The DHS Program User Forum
Discussions regarding The DHS Program data and results
Home » Data » Merging data files » Appending Multi-phase Nigerian DHS Surveys (Handling Inconsistent Value Labels and Creating a Survey Design for Multi-phase DHS Surveys)
Appending Multi-phase Nigerian DHS Surveys [message #29961] Fri, 30 August 2024 03:41 Go to next message
Oby is currently offline  Oby
Messages: 6
Registered: August 2024
Member
Hello,

I'm working with multiple NDHS datasets from different survey years (2003, 2008, 2013, and 2018) and have encountered some challenges. I'd appreciate your guidance on the following issues:

1. Inconsistent Value Labels Across Years:
When attempting to append these datasets using bind_rows(), I receive warnings about conflicting value labels for certain variables.
Question: Should I convert these labelled variables to factors using a function like as_factor() before appending, or is there a better approach to standardize value labels across these different datasets? What is the best practice for ensuring that the labels are consistent before appending?

2. Creating a Survey Design with Different Sampling Designs:
Each of the four surveys has a different sampling design. After appending the datasets, I need to create a combined survey design object for analysis.
Questions: a.) How should I go about creating a survey design object that appropriately accounts for the different sampling designs across the four surveys?

::::

What you will do: According to the forum thread on appending Nigerian DHS surveys, which function triggers warnings about conflicting value labels when it is used to append the datasets?

Available data:
::::

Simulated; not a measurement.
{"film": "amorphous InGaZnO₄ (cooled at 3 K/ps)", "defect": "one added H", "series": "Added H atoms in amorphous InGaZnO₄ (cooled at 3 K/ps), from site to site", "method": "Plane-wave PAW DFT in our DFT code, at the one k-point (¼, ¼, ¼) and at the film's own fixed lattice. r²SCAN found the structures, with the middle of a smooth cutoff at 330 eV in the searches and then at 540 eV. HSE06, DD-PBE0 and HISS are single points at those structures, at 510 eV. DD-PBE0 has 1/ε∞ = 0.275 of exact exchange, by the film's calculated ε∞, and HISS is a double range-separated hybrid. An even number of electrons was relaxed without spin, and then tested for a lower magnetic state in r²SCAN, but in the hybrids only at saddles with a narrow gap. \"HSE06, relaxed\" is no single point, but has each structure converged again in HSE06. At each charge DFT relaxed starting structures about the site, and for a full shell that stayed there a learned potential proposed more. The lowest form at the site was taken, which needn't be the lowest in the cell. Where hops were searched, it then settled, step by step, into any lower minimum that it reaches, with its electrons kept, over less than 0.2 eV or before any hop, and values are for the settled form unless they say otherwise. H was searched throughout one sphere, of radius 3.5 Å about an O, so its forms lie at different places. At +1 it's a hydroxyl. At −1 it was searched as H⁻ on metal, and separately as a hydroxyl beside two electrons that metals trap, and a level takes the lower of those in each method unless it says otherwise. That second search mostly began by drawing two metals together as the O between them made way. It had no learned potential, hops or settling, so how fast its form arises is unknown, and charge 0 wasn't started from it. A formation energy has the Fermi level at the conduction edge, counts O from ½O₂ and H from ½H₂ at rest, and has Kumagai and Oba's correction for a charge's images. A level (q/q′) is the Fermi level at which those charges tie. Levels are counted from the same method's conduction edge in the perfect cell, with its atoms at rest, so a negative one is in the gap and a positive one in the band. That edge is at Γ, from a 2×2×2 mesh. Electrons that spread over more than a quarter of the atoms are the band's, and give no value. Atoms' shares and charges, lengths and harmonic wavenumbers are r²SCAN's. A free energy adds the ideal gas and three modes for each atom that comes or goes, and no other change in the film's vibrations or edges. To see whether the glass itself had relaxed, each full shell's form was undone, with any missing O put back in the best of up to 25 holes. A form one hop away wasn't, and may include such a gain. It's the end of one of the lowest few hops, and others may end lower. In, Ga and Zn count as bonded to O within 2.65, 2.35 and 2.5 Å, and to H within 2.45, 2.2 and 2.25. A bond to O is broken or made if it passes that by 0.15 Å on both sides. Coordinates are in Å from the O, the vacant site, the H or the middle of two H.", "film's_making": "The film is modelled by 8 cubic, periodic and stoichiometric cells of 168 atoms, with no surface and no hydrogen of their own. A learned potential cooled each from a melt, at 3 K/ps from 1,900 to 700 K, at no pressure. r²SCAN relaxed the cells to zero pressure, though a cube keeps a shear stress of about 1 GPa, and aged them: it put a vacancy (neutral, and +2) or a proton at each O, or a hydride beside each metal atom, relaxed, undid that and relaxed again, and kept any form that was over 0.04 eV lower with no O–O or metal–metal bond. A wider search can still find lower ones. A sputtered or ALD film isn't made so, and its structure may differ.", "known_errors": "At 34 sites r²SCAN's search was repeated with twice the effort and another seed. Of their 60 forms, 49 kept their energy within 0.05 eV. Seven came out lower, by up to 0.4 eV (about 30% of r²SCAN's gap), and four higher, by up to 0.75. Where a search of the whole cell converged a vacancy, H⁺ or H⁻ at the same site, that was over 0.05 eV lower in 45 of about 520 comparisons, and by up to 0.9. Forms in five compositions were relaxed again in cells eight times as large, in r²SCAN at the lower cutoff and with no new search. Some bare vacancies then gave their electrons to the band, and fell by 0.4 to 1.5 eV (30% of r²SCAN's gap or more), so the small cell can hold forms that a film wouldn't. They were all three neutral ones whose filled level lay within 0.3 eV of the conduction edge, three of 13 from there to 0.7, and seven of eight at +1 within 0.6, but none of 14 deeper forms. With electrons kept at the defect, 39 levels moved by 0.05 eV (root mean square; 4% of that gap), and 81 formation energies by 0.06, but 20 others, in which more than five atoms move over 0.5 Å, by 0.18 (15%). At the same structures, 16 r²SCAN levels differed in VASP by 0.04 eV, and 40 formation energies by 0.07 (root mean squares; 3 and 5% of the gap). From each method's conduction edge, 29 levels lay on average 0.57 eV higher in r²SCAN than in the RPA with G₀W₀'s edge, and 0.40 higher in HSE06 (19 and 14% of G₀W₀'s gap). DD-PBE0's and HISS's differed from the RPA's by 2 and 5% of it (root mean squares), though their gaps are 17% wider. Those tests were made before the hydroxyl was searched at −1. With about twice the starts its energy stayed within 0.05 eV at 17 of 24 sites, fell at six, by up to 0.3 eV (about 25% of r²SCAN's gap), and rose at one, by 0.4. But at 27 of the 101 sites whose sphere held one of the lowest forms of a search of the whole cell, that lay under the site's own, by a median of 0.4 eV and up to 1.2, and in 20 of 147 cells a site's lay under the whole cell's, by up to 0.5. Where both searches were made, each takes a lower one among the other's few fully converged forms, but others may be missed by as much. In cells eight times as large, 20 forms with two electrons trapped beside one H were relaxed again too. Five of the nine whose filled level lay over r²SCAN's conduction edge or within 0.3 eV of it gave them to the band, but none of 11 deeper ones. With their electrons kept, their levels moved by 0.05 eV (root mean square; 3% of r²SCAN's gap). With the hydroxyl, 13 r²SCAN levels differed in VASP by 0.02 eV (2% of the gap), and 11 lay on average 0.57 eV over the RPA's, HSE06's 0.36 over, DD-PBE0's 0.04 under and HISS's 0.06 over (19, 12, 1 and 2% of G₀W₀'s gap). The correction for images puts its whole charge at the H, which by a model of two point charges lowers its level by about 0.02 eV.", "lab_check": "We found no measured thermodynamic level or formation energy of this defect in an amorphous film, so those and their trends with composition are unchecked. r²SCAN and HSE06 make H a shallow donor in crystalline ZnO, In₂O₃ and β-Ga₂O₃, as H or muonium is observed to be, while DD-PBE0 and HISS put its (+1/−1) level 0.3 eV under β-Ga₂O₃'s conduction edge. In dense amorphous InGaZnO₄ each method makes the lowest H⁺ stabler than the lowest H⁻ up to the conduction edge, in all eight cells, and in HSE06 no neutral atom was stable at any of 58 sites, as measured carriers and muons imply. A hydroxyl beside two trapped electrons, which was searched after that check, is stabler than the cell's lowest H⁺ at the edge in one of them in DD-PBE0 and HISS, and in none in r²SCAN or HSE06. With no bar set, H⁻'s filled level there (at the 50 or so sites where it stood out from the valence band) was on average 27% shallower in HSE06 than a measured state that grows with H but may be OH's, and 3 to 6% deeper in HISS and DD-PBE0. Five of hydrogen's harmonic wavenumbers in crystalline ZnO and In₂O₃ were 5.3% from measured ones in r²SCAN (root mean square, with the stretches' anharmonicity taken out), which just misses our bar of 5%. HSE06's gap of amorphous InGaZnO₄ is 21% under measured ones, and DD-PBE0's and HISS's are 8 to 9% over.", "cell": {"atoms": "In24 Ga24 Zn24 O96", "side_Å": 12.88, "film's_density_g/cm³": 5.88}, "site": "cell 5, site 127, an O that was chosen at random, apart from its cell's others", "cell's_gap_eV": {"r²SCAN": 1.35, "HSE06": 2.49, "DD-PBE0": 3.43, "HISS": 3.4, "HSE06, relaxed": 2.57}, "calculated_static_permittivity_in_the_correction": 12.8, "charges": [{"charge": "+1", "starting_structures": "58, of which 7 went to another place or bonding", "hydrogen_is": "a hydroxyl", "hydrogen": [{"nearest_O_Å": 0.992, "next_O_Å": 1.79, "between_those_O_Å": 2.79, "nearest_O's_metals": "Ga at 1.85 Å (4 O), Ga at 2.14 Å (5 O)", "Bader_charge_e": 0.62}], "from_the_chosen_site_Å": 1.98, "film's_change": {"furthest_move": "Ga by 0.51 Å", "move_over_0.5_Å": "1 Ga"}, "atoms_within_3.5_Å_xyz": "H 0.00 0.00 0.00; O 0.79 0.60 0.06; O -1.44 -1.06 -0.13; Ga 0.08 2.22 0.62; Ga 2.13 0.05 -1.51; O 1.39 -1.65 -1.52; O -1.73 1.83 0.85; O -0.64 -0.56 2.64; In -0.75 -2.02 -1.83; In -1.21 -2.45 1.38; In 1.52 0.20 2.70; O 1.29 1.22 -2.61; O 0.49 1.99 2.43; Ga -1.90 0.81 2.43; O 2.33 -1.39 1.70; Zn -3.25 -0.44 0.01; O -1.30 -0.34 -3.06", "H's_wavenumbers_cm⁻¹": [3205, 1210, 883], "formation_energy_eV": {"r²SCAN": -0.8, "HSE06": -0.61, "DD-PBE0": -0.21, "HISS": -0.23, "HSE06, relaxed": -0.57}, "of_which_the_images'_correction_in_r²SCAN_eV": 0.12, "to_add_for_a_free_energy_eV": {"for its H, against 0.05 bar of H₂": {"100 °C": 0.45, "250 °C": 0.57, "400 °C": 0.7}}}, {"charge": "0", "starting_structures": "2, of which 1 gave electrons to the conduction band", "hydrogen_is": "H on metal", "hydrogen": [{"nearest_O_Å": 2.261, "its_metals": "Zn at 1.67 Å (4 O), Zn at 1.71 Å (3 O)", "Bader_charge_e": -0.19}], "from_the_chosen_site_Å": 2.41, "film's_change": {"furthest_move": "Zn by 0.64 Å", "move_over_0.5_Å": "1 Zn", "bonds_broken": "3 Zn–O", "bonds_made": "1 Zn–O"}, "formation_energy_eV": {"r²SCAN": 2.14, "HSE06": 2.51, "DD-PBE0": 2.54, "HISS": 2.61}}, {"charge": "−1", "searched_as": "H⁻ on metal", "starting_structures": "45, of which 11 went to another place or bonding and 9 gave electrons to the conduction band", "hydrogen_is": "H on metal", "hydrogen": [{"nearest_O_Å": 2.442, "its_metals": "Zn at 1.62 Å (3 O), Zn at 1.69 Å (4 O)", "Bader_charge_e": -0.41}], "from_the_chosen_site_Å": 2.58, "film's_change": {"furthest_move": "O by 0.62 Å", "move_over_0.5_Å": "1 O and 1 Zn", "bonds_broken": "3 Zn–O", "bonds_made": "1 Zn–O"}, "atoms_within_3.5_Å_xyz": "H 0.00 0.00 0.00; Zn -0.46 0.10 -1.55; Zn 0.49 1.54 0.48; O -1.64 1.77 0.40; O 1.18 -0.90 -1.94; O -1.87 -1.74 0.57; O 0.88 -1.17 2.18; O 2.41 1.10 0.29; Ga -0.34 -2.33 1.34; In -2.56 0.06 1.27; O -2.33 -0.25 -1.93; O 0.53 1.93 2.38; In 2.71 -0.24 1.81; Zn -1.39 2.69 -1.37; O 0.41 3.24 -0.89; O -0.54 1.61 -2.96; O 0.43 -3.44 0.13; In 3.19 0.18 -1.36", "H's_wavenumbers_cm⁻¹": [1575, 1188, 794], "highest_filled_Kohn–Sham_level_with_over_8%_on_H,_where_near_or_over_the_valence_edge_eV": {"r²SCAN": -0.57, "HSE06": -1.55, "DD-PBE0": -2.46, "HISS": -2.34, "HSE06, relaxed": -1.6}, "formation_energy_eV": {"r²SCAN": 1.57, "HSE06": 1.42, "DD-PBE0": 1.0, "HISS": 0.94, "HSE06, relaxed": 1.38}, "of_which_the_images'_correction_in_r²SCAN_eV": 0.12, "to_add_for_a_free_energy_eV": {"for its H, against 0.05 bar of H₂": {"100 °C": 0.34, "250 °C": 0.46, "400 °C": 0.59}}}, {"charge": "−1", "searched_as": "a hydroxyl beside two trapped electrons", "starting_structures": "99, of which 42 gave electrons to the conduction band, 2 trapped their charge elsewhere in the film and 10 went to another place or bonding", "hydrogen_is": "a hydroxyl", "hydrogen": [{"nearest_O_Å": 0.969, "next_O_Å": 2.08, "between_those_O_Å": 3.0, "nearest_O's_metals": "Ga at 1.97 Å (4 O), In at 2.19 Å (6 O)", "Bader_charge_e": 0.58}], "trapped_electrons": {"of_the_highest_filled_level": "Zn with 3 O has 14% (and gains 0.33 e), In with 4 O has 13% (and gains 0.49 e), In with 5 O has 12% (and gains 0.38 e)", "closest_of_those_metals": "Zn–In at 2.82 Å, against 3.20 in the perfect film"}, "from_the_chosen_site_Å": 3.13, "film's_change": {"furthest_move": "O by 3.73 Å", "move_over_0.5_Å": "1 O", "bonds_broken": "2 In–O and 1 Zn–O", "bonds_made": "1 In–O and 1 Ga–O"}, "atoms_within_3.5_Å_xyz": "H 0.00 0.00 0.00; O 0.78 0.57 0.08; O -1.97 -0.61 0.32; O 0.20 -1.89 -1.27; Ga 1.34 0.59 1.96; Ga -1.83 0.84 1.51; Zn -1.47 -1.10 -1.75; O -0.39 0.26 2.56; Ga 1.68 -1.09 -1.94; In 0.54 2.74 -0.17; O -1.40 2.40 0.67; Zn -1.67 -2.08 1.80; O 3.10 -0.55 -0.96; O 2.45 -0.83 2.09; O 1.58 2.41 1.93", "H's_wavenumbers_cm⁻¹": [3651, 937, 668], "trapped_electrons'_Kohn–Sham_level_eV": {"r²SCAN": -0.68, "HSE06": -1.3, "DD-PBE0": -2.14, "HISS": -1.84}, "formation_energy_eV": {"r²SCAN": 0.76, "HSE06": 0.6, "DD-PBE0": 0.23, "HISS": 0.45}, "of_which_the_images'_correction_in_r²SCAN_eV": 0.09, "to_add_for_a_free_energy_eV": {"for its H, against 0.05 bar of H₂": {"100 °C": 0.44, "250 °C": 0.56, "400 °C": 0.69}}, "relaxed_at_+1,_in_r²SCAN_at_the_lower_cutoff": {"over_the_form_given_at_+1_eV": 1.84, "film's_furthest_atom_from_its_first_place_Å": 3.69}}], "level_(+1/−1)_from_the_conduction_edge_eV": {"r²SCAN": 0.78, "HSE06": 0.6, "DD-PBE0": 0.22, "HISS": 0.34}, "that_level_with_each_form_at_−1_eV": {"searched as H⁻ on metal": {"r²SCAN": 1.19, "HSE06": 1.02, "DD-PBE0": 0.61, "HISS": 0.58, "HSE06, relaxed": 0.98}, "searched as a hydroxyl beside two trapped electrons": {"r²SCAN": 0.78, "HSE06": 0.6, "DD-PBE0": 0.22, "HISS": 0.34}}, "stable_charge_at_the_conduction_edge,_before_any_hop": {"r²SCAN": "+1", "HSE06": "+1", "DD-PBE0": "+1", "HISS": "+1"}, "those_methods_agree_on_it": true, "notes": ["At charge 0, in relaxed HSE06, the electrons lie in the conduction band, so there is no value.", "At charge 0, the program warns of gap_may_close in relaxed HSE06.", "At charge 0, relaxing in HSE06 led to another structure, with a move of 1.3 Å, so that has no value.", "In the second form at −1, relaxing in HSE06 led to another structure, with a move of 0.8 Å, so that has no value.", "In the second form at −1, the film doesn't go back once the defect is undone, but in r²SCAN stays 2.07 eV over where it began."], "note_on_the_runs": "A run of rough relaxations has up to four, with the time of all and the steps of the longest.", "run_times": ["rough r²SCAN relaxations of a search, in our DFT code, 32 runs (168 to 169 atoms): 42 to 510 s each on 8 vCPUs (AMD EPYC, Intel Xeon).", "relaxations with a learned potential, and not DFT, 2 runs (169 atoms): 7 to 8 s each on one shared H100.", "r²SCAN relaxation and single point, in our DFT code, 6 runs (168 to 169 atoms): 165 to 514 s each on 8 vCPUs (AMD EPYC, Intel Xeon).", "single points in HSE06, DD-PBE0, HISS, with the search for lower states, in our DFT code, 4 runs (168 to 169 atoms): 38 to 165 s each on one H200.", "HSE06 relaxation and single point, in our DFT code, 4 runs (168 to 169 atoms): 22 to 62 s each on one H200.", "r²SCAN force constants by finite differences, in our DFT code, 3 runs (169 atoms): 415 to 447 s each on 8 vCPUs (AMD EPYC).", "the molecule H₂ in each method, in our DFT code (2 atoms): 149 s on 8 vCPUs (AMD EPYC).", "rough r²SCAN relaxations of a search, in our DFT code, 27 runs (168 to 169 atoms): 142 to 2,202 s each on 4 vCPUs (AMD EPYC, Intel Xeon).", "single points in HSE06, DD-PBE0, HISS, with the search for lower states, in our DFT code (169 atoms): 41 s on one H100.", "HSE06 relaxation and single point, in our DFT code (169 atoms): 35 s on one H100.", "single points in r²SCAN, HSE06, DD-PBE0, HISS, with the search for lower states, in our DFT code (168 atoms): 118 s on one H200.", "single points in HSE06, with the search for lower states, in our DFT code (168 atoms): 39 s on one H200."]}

::::

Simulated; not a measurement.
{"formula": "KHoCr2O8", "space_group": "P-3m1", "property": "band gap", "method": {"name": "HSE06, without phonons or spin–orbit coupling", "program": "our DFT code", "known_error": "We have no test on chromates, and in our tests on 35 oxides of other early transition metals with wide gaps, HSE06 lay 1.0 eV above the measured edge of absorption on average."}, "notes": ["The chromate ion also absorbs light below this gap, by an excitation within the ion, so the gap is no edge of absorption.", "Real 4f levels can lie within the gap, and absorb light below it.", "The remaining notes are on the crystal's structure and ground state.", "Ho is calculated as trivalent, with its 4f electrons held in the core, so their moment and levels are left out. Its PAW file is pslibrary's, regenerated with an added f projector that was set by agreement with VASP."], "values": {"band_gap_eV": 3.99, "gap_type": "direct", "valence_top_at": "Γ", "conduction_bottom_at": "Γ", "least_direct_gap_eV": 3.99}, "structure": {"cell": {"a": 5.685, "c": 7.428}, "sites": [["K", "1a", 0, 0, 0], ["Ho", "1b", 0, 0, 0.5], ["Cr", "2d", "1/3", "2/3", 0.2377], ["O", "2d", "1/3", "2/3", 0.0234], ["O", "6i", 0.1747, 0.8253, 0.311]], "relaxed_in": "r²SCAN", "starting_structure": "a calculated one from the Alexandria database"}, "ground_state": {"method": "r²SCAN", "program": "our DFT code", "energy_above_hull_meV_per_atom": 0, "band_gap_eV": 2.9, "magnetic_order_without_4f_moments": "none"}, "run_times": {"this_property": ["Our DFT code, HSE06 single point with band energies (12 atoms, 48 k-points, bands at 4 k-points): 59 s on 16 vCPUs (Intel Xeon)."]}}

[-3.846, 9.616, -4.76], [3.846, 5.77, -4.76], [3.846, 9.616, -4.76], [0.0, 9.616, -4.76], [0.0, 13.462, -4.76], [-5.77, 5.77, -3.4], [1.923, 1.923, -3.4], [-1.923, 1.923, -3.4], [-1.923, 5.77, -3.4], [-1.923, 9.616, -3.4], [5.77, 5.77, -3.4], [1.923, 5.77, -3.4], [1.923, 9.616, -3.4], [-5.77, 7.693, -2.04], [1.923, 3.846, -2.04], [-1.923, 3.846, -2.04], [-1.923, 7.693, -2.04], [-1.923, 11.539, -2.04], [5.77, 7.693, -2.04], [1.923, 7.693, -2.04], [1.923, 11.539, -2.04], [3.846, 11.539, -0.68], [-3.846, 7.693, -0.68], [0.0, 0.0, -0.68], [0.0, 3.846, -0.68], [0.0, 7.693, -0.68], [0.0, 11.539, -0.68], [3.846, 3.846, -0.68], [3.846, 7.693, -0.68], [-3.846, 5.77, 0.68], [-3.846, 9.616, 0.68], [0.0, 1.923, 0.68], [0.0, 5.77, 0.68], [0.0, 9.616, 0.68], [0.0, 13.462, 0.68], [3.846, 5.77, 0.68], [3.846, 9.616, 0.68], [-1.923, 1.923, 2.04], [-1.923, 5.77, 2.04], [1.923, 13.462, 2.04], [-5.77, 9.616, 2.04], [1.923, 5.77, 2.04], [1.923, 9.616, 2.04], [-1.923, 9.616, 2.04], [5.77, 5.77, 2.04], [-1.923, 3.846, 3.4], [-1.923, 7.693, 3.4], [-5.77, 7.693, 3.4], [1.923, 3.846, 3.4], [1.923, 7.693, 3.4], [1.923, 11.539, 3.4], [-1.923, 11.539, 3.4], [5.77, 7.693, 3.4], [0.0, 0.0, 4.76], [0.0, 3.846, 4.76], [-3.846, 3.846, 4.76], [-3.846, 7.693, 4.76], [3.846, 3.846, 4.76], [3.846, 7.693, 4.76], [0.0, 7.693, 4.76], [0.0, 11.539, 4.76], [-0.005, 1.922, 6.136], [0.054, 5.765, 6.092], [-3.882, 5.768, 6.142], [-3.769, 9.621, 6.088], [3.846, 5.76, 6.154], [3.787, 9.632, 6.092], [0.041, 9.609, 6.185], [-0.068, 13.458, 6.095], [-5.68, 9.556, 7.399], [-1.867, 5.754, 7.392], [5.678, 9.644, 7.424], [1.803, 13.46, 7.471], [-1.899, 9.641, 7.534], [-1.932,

::::

Answer area: bind_rows()